Artificial analysis does good API provider inference benchmarking and has evaluated Cerebras, Groq, Sambanova, the many Nvidia-based solutions, etc. IMO it makes way more sense to benchmark actual usable end points rather than submit closed and modified implementations to mlcommons. Graphcore had the fastest BERT submission at one point (when BERT was relevant lol) and it didn't really move the needle at all.
Without optimized implementations their performance will look like shit, even if their chip were years ahead of the competition.
Building efficient implementations with an immature ecosystem and toolchain doesn't sound like a good time. But yeah, huge red flag. If they can't get their chip to perform there's no hope for customers.
“nvidia’s chip is better than yours. If you can’t make your software run well on nvidia’s chip, you have no hope of making it run well on your chip, least of all the first version of your chip.”
That’s why tinycorp is betting on a simple ML framework (tinygrad, which they develop and make available open source) whose promise is, due to the few operations needed by the framework: it’ll be very easy to get this software to run on a (eg your) new chip and then you can run ML workloads.
I’m not a (real) expert in the field but find the reasoning compelling. And it might be a good explanation for the competition for nvidia existing in hardware, but seemingly not in reality (ie including software that does something with it).

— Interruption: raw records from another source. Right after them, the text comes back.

formula & symmetry & functional & result \\
\hline
Ag4Bi2O5 & Pnna & the study of doping limits (r2SCAN, against HSE06's band edges) & n-type doping limit below the conduction-band bottom 1.12 eV \\
tetragonal germanium (Ge) & P4_32_12, tetragonal & the study of doping limits (r2SCAN, against HSE06's band edges) & n-type doping limit below the conduction-band bottom -0.51 eV; p-type doping limit above the valence-band top -0.33 eV \\
Ag2ZnSiTe4 & I-4 & the study of doping limits (r2SCAN+rVV10, against HSE06's band edges) & n-type doping limit below the conduction-band bottom 1.00 eV; p-type doping limit above the valence-band top 0.02 eV \\
brannerite-type CdV2O6 & C2/m & the study of doping limits (r2SCAN, against HSE06's band edges) & n-type doping limit below the conduction-band bottom 0.36 eV; p-type doping limit above the valence-band top 1.62 eV \\
monoclinic As1 Cd1 Ge1 Sb1 & Cc, monoclinic & the study of doping limits (r2SCAN+rVV10, against HSE06's band edges) & n-type doping limit below the conduction-band bottom -0.38 eV; p-type doping limit above the valence-band top -0.36 eV \\
orthorhombic As3 In5 Se3 & Pmm2, orthorhombic & the study of doping limits (r2SCAN+rVV10, against HSE06's band edges) & n-type doping limit below the conduction-band bottom -0.43 eV; p-type doping limit above the valence-band top 0.46 eV; higher doping limit 0.46 eV \\
monoclinic zirconium nitride fluoride (ZrNF) & P2_1/m, monoclinic & the study of doping limits (r2SCAN, against HSE06's band edges) & n-type doping limit below the conduction-band bottom 0.27 eV; p-type doping limit above the valence-band top 1.12 eV \\
corundum-type gallium oxide & - & the study of doping limits (r2SCAN, against HSE06's band edges) & n-type doping limit below the conduction-band bottom -0.34 eV; p-type doping limit above the valence-band top 1.11 eV \\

Simulation summary

Calculations on RbPt3Bi2 (#139) (element: Pt) with r2SCAN yield an average Pt 4f7/2 screening shift of 0.63 eV.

Simulation summary

Compound	Space group	Functional	Result	measured
RbRu2O5(OH)	Imm2	r²SCAN+rVV10	calculated density 5.48 g/cm3; energy relative to competing phases 160 meV atom⁻¹; E_coh 4.48 eV atom⁻¹; DOS at the Fermi level 0.11 per eV per atom	-
ScAuSb	F-43m	r2SCAN	calculated density 8.63 g/cm3; E_coh 3.96 eV atom⁻¹; DOS at the Fermi level 0.796 per eV per atom	-
Mg2ZnN2	I4/mmm	r2SCAN	calculated density 3.97 g/cm3; energy relative to competing phases 14 meV atom⁻¹; E_coh 3.50 eV atom⁻¹	-
CuAl2-type Mo2B	-	r2SCAN	calculated density 9.24 g/cm3; E_coh 6.14 eV atom⁻¹; DOS at the Fermi level 0.66 per eV per atom	density 9.31 g/cm³ (tetragonal, theoretical density)
URuAl	P-62m	r2SCAN	calculated density 11.01 g/cm3; energy relative to competing phases 46 meV atom⁻¹; E_coh 5.59 eV atom⁻¹; DOS at the Fermi level 1.03 per eV per atom	-
BaCaZr2O6	R3	r2SCAN	calculated density 5.36 g/cm3; E_coh 6.81 eV atom⁻¹	-
KSb2O3Br	R3m	r²SCAN+rVV10	calculated density 4.21 g/cm3; energy relative to competing phases 51 meV atom⁻¹; E_coh 3.91 eV atom⁻¹	-
SrLuF5	C2/c	PBE	calculated density 6.15 g/cm3; energy relative to competing phases 5 meV atom⁻¹; E_coh 5.64 eV atom⁻¹	-
Li2MgI4	I-4	r²SCAN+rVV10	calculated density 3.67 g/cm3; energy relative to competing phases 33 meV atom⁻¹; E_coh 2.82 eV atom⁻¹	-
α-WCl6	-	r²SCAN+rVV10	calculated density 3.75 g/cm3; energy relative to competing phases -137 meV atom⁻¹; E_coh 3.42 eV atom⁻¹	density 3.52 g/cm³ (rhombohedral, 298 K)
Ca3La2Ge3	P6_3/mcm	r2SCAN	calculated density 4.26 g/cm3; energy relative to competing phases 47 meV atom⁻¹; E_coh 4.00 eV atom⁻¹; DOS at the Fermi level 0.12 per eV per atom	-
KMn2F6	Fm-3m	r2SCAN	calculated density 3.40 g/cm3; energy relative to competing phases -1 meV atom⁻¹; E_coh 4.37 eV atom⁻¹; DOS at the Fermi level 0.14 per eV per atom	-
Yb2Ti2O7	Fd-3m	r2SCAN	calculated density 7.32 g/cm3; energy relative to competing phases -14 meV atom⁻¹; E_coh 6.47 eV atom⁻¹	density 7310 kg/m³
LaYMn6Si5	I4mm	r2SCAN	calculated density 5.13 g/cm3; energy relative to competing phases 64 meV atom⁻¹; E_coh 4.41 eV atom⁻¹; DOS at the Fermi level 0.50 per eV per atom	-
Pb2BiO2I3	P4mm	r²SCAN+rVV10	calculated density 7.79 g/cm3; energy relative to competing phases 92 meV atom⁻¹; E_coh 3.33 eV atom⁻¹	-
MnTcO3	R3c	r²SCAN+U+rVV10	calculated density 6.08 g/cm3; energy relative to competing phases -6 meV atom⁻¹	-
Ta4WNi2Os	P4mm	PBE	calculated density 16.20 g/cm3; E_coh 7.61 eV atom⁻¹; DOS at the Fermi level 0.55 per eV per atom	-
PrGa2	P6/mmm	r2SCAN	calculated density 6.77 g/cm3; energy relative to competing phases -83 meV atom⁻¹; DOS at the Fermi level 0.40 per eV per atom	-
Sr2BiO2(AsO4)	Cmc2_1	r2SCAN	calculated density 5.57 g/cm3; energy relative to competing phases 4 meV atom⁻¹; E_coh 4.86 eV atom⁻¹	-
Li2Ca2Mg15	R-3m	r2SCAN	calculated density 1.61 g/cm3; energy relative to competing phases 37 meV atom⁻¹; E_coh 1.76 eV atom⁻¹; DOS at the Fermi level 0.43 per eV per atom	-
Sr2CoO4	Ama2	r2SCAN	calculated density 4.56 g/cm3; energy relative to competing phases 39 meV atom⁻¹; E_coh 5.09 eV atom⁻¹	-
elpasolite Cs2KScCl6	Fm-3m	r²SCAN+rVV10	calculated density 2.96 g/cm3; energy relative to competing phases -5 meV atom⁻¹; E_coh 3.94 eV atom⁻¹	-
CsSrScBr6	I-4	r²SCAN+rVV10	calculated density 3.66 g/cm3; energy relative to competing phases 92 meV atom⁻¹; E_coh 3.84 eV atom⁻¹	-
Co4O3(AsO4)2	P-1	r²SCAN+U	calculated density 5.27 g/cm3; energy relative to competing phases 43 meV atom⁻¹	-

First-principles data

amorphous In-Zn-O with In:Zn = 2:1, O atom (bonded to 2 In and 1 Zn at 1.95 to 2.16 Å), quenched, defect-free, sample ID 1 by r2SCAN with semicore states (remark: such values missed their lab check; a learned potential made the glass) => nuclear quadrupole coupling constant C_Q of ¹⁷O 4.96 MHz
amorphous SiO2 surface with 4.1 OH groups per nm², band of the bend of OH bonded to Si (2 modes per cell) at the reacting site after the step O-H* + Si(nPr)(OMe)3 → O-Si(nPr)(OMe)2* + MeOH, 1.5 nm² supercell by r2SCAN+rVV10 (remark: not checked against measurements; one small patch, and a learned potential made the glass; the product may have lower forms) => out-of-plane IR intensity per cell 37 km/mol
the reaction AlF* → Al* + F* on W(110) by rev-vdW-DF2 => length of the breaking Al-F bond in the transition state 2.63 angstrom, modulus of the imaginary harmonic frequency of the transition structure on a rigid slab 102 1/cm, Q_ads^TS (Bader, net) 0.09 e, ZPE correction to the forward barrier -0.02 eV
electron-attachment-induced fragmentation of gaseous Sr(OH) into OH⁻ and a neutral strontium atom by ωB97M-V//ωB97X-D3(BJ) (remark: not checked against measurements) => thermochemical onset at 0 K 2.23 eV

Within r2SCAN+rVV10, the tetragonal MoB (001)/trigonal SrZn2As2 (0001) interface (remark: this method failed a lab check: work of separation) is found to have an interface separation energy of 1.43 J m-2.
Within r2SCAN+rVV10 with HSE06 band edges, BiOCl on Bi2Te2S (remark: this method failed a lab check: barrier for holes) is found to have a valence band lineup (Bi2Te2S measured from BiOCl) of 2.54 eV.
the cubic ZrO2 (110)/cubic TiPtSn (110) interface was studied in r2SCAN+rVV10, where its interface separation energy equals 1.90 J m-2, its shortest nearest-neighbour distance across the interface equals 1.80 Å and its interface dipole (ID) equals -1.84 eV.
Within r2SCAN+rVV10, the rhombohedral Bi4Se3 (0001)/orthorhombic Ca2SnO4 (010) interface (remark: this method failed a lab check: work of separation) is found to have an interface separation energy of 0.503 J m-2.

When monoclinic InKRb₂F₆ is calculated with DFT-r2SCAN, the net moment is 0.00 μB/atom. When CuBiTeBr₂ [Pnma] is calculated with HSEsol, the net moment is 0.00 μB/atom. We ran DFT-r2SCAN on ZnTi₂B₂ [P4/mbm] and found that its net moment is 0.00 μB/atom. We ran DFT-r2SCAN on Ni₂PaB₂C [I4/mmm] and found that its net moment is 0.00 μB/atom.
DFT results

Zn2PdCl6 in C2/c
functional: r2SCAN+rVV10
electron effective mass: 5.60 electron masses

This sounds easy in theory, but in reality, based on current models, the implementations are often tuned to make them work fast on the chip. As an engineer in the ML compiler space, I think this idea of just using small primitives, which comes from the compiler / bytecode world, is not going to yield acceptable performance.
I would love to try some of the stuff I do with CUDA on AMD hardware to get some first-hand experience, but it's a though sell: They are not as widely available to rent and telling my boss to order a few GPUs, so we can inspect that potential mess for ourselves is not convincing either.
When a foundry wishes to raise capital from the private or public markets, it's bucketed under TMT - which includes software and fabless hardware as well.
This means it's almost impossible to raise capital without a near monopoly and/or government support and intervention - which is what Taiwan did for TSMC and UMC - because the upfront costs are too high and the margins are much lower compared to other subsegments in the same sector.
This is why industrial subsidizes like the CHIPS act are enacted - to minimize the upfront cost of some very CapEx heavy projects (which almost everything Foundry related is).
[1]https://cerebras.ai/blog/cerebras-architecture-deep-dive-fir...
[2]https://www.eenewseurope.com/en/raaam-signs-lead-licensee-fo...
> There are many efforts that are ultimately going in this direction, from Google's Tensorflow to the community project Aesara/PyTensor (née Theano) to the MLIR intermediate representation from the LLVM folks.
The various GPU companies (AMD, NVIDIA, Intel) are some of the largest contributors to MLIR, so saying that they're going in the direction of standardization is not wholly true. They're using MLIR as a way to share optimizations (really to stay at the cutting edge), but, unlike tiny grad, MLIR has a much higher level overview of the whole computation and the company's backends will thus be able to optimize over the whole model.
If tiny grad were focused on MLIR's ecosystem I'd say they had a fighting chance of getting NVIDIA-like performance, but they're off doing their own thing.